High CO2 absorption capacity by chemisorption at cations and anions in choline-based ionic liquids

摘要

The effect of CO2 absorption on the aromaticity and hydrogen bonding in ionic liquids is investigated. Five different ionic liquids with choline based cations and aprotic N-heterocyclic anions were synthesized. Purity and structures of the synthesized ionic liquids were characterized by H-1 and C-13 NMR spectroscopy. CO2 capture performance was studied at 20 degrees C and 40 degrees C under three different pressures (1, 3, 6 bar).
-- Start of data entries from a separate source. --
{"formula": "LaYBi2", "sg": "R-3m", "case": "(11-20) surface, 11.3 Å film", "xc": "GGA-PBEsol", "surface energy [J/m²]": 1.02}
{"formula": "RbNa₄I₅", "sg": "C2/m, No. 12", "case": "(010) surface plane, 6.9 Å thin film", "xc": "PET-OMAD-S (machine-learned potential)", "surface energy [J/m²]": 0.20}
{"formula": "SrRhAs", "sg": "P6₃/mmc, No. 194", "case": "(11-20) surface plane, 4.2 Å thin film", "xc": "TM", "remark": "doubtful: it includes the strain energy of another functional's geometry", "surface energy [J/m²]": 1.12}
{"formula": "CrZrCN", "sg": "R3m", "case": "(11-20) surface, 6.3 Å film", "xc": "r²SCAN", "remark": "not the ground state; doubtful: it includes the strain energy of another functional's geometry", "surface energy [J/m²]": 3.15}
{"formula": "Zn₃Se₂Te", "sg": "I-4m2, No. 119", "case": "(100) surface plane, 6.1 Å thin film", "xc": "N12", "remark": "doubtful: it includes the strain energy of another functional's geometry", "surface energy [J/m²]": 0.27}
{"formula": "Pd₂AuBi₄", "sg": "R-3m, No. 166", "case": "(10-11) surface plane, 11.8 Å thin film", "xc": "HSE06", "remark": "doubtful: it includes the strain energy of another functional's geometry", "surface energy [J/m²]": 0.45}
{"formula": "SrZn₂Al₅", "sg": "Immm, No. 71", "case": "(010) surface plane, 7.3 Å thin film", "xc": "MACE-MPA-0 (machine-learned potential)", "surface energy [J/m²]": 0.83}
{"formula": "NiAg₂Al₄", "sg": "I4mm, No. 107", "case": "(100) surface plane, 4.3 Å thin film", "xc": "HSE06", "remark": "doubtful: it includes the strain energy of another functional's geometry", "surface energy [J/m²]": 1.24}
{"formula": "ZrPd₂O₆", "sg": "P-31m, No. 162", "case": "(11-20) surface plane, 7.6 Å thin film", "xc": "AM05", "remark": "doubtful: it includes the strain energy of another functional's geometry", "surface energy [J/m²]": 1.64}
{"formula": "Pt₅NiGe₃", "sg": "Amm2, No. 38", "case": "(010) surface plane, 5.8 Å thin film", "xc": "GGA-PBEsol", "surface energy [J/m²]": 1.45}
{"formula": "WCrB", "sg": "Pnma, No. 62", "case": "(001) surface plane, 10.6 Å thin film", "xc": "MACE-MPA-0 (machine-learned potential)", "surface energy [J/m²]": 3.41}
{"formula": "Ta₂Co₃Au₂", "sg": "R-3m, No. 166", "case": "(0001) surface plane, 6.6 Å thin film", "xc": "MACE-MPA-0 (machine-learned potential)", "surface energy [J/m²]": 1.17}
{"formula": "HfCrFeAl", "sg": "F-43m, No. 216", "case": "(110) surface plane, 8.6 Å thin film", "xc": "MACE-MPA-0 (machine-learned potential)", "surface energy [J/m²]": 1.84}
{"formula": "RbInP", "sg": "C2/m", "case": "(010) surface, 6.2 Å film", "xc": "r²SCAN", "surface energy [J/m²]": 0.51}
{"formula": "IrNiCu2", "sg": "P4mm", "case": "(110) surface, 7.4 Å film", "xc": "r²SCAN", "surface energy [J/m²]": 2.29}
{"formula": "BaTiS4", "sg": "C2/c", "case": "(001) surface, 8.3 Å film", "xc": "GGA-PBEsol", "surface energy [J/m²]": 0.33}
{"formula": "Cu₅In", "sg": "P-62m, No. 189", "case": "(10-10) surface plane, 4.0 Å thin film", "xc": "r²SCAN+D3(BJ)-ATM", "surface energy [J/m²]": 1.88}
{"formula": "V10Mn", "sg": "C2/m", "case": "(001) surface, 14.6 Å film", "xc": "r²SCAN+rVV10", "surface energy [J/m²]": 3.22}
{"formula": "ZrCoSi", "sg": "Pnma, No. 62", "case": "(100) surface plane, 6.4 Å thin film", "xc": "HSE06", "remark": "doubtful: it includes the strain energy of another functional's geometry", "surface energy [J/m²]": 2.37}
{"formula": "Mg₃Ir₂Ag", "sg": "P4/mmm, No. 123", "case": "(110) surface plane, 6.7 Å thin film", "xc": "GGA-PBEsol", "surface energy [J/m²]": 1.68}
{"formula": "MgTi₂Mo", "sg": "P4/mmm, No. 123", "case": "(110) surface plane, 6.8 Å thin film", "xc": "r²SCAN+rVV10", "remark": "doubtful: it includes the strain energy of another functional's geometry", "surface energy [J/m²]": 2.10}
{"formula": "Rb₂CdZn₂S₄", "sg": "C2/m, No. 12", "case": "(010) surface plane, 7.7 Å thin film", "xc": "r²SCAN", "surface energy [J/m²]": 0.53}
{"formula": "Hf₃CoGa₃", "sg": "C2/m, No. 12", "case": "(100) surface plane, 9.3 Å thin film", "xc": "r²SCAN", "surface energy [J/m²]": 2.02}
{"formula": "Ti2TaNi", "sg": "P4/mmm", "case": "(110) surface, 6.3 Å film", "xc": "SOGGA", "surface energy [J/m²]": 2.40}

First-principles data

compound; case; functional; result
gaseous Sn(OEt)⁺; singlet, cation of: ethoxotin; ωB97X-D3(BJ); interatomic distance d(Sn-O) 1.854 Å
the first transition state in the aqueous cleavage of the Sn-O bond of Sn(OH)3-OZn(OH)(H2O)2 (a cluster model of an oxide of In, Ga, Zn or Sn, such as IGZO or ITO) by H2O2 (keeping its O-O bond); "3 further explicit waters, etchant at 1 mol/L, a path on which the metal first binds the new group; at this point: Sn-O forms and H transfer"; B3LYP-D4/C-PCM; "Sn–O_LG distance (LG: leaving group) 2.073 Å; absolute value of the imaginary frequency 82 cm⁻¹; interatomic distance r(Sn-O) for the developing bond 3.137 Å; attack angle relative to the bond to the leaving group 80 °"
second intermediate in the aqueous cleavage of the Sn-O bond of Sn(OH)2F-OSn(OH)3 (a cluster model of SnO2) by HF with H3O⁺; "3 further explicit waters, etchant at 1 mol/L, its parts already together, a path on which the metal first binds the new group; at this point: with the bond whole and a new group other than water on the metal"; B3LYP-D4/C-PCM; Sn–O_LG distance (LG: leaving group) 2.385 Å
the transition state in the aqueous cleavage of the Sn-O bond of Sn(OH)3-OSn(OH)3 (a cluster model of SnO2) by water; "1 further explicit water, in pure water, hydrolysis; at this point: Sn-O breaks"; B3LYP-D4/C-PCM; "Sn–O_LG distance (LG: leaving group) 3.187 Å; absolute value of the imaginary frequency 78 cm⁻¹"
the second transition state in the aqueous cleavage of the Sn-O bond of Sn(OH)3-OIn(OH)2(H2O) (a cluster model of an oxide of In, Ga, Zn or Sn, such as IGZO or ITO) by HCl; "3 further explicit waters, etchant at 1 mol/L, its parts already together, a path on which the metal first binds the new group; at this point: Sn-O breaks"; B3LYP-D4/C-PCM; "Sn–O_LG distance (LG: leaving group) 3.382 Å; absolute value of the imaginary frequency 40 cm⁻¹"
the second transition state in the aqueous cleavage of the Sn-O bond of Sn(OH)3-OSn(OH)3 (a cluster model of SnO2) by oxalic acid; "3 further explicit waters, etchant at 1 mol/L, a path on which the metal first binds the new group; at this point: H transfer"; B3LYP-D4/C-PCM; "Sn–O_LG distance (LG: leaving group) 2.039 Å; absolute value of the imaginary frequency 543 cm⁻¹"
first transition state in the aqueous cleavage of the Sn-O bond of Sn(OH)3-OGa(OH)2(H2O) (a cluster model of an oxide of In, Ga, Zn or Sn, such as IGZO or ITO) by HF with H3O⁺; "3 further explicit waters, etchant at 1 mol/L, its parts already together, a path on which the metal first binds the new group; at this point: Sn-F forms"; B3LYP-D4/C-PCM; "Sn–O_LG distance (LG: leaving group) 2.083 Å; absolute value of the imaginary frequency 102 cm⁻¹; interatomic distance r(Sn-F) for the developing bond 3.005 Å; attack angle relative to the bond to the leaving group 82 °"
the third transition state in the aqueous cleavage of the Sn-O bond of Sn(OH)3-OSn(OH)3 (a cluster model of SnO2) by HF2⁻; "3 further explicit waters, etchant at 1 mol/L, a path on which the metal first binds the new group; at this point: Sn-O breaks"; B3LYP-D4/C-PCM; "Sn–O_LG distance (LG: leaving group) 3.095 Å; absolute value of the imaginary frequency 103 cm⁻¹"
third intermediate in the aqueous cleavage of the Sn-O bond of Sn(OH)3-OGa(OH)2(H2O) (a cluster model of an oxide of In, Ga, Zn or Sn, such as IGZO or ITO) by H2O2 (keeping its O-O bond); "3 further explicit waters, etchant at 1 mol/L, a path on which the metal first binds the new group; at this point: with the bond whole and a new group other than water on the metal"; B3LYP-D4/C-PCM; Sn–O_LG distance (LG: leaving group) 2.715 Å
the third transition state in the aqueous cleavage of the Sn-O bond of Sn(OH)3-OZn(OH)(H2O)2 (a cluster model of an oxide of In, Ga, Zn or Sn, such as IGZO or ITO) by HF2⁻; "3 further explicit waters, etchant at 1 mol/L, a path on which the metal first binds the new group; at this point: Sn-O breaks"; B3LYP-D4/C-PCM; "Sn–O_LG distance (LG: leaving group) 3.325 Å; absolute value of the imaginary frequency 61 cm⁻¹"
the second transition state in the aqueous cleavage of the Sn-O bond of Sn(OH)3-OSn(OH)3 (a cluster model of SnO2) by F⁻; "no further explicit waters, etchant at 1 mol/L, a path on which the metal first binds the new group; at this point: Sn-O breaks"; B3LYP-D4/C-PCM; "Sn–O_LG distance (LG: leaving group) 3.161 Å; absolute value of the imaginary frequency 79 cm⁻¹"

The IL [N-1,N-1,N-6,N-2OH][4-Triz] showed the highest CO2 capture capacity (28.6 wt%, 1.57 mol of CO2 per mol of the IL, 6.48 mol of CO2 per kg of the ionic liquid) at 20 degrees C and 1 bar. The high CO2 capture capacity of the [N-1,N-1,N-6,N-2OH][4-Triz] IL is due to the formation of carbonic acid (-OCO2H) together with carbamate by participation of the -OH group of the [N-1,N-1,N-6,N-2OH](+) cation in the CO2 capture process. The structure of the adduct formed by CO2 reaction with the IL [N-1,N-1,N-6,N-2OH][4-Triz] was probed by using IR, C-13 NMR and H-1-C-13 HMBC NMR experiments utilizing C-13 labeled CO2 gas. H-1 and C-13 PFG NMR studies were performed before and after CO2 absorption to explore the effect of cationanion structures on the microscopic ion dynamics in ILs. The ionic mobility was significantly increased after CO2 reaction due to lowering of aromaticity in the case of ILs with aromatic N-heterocyclic anions.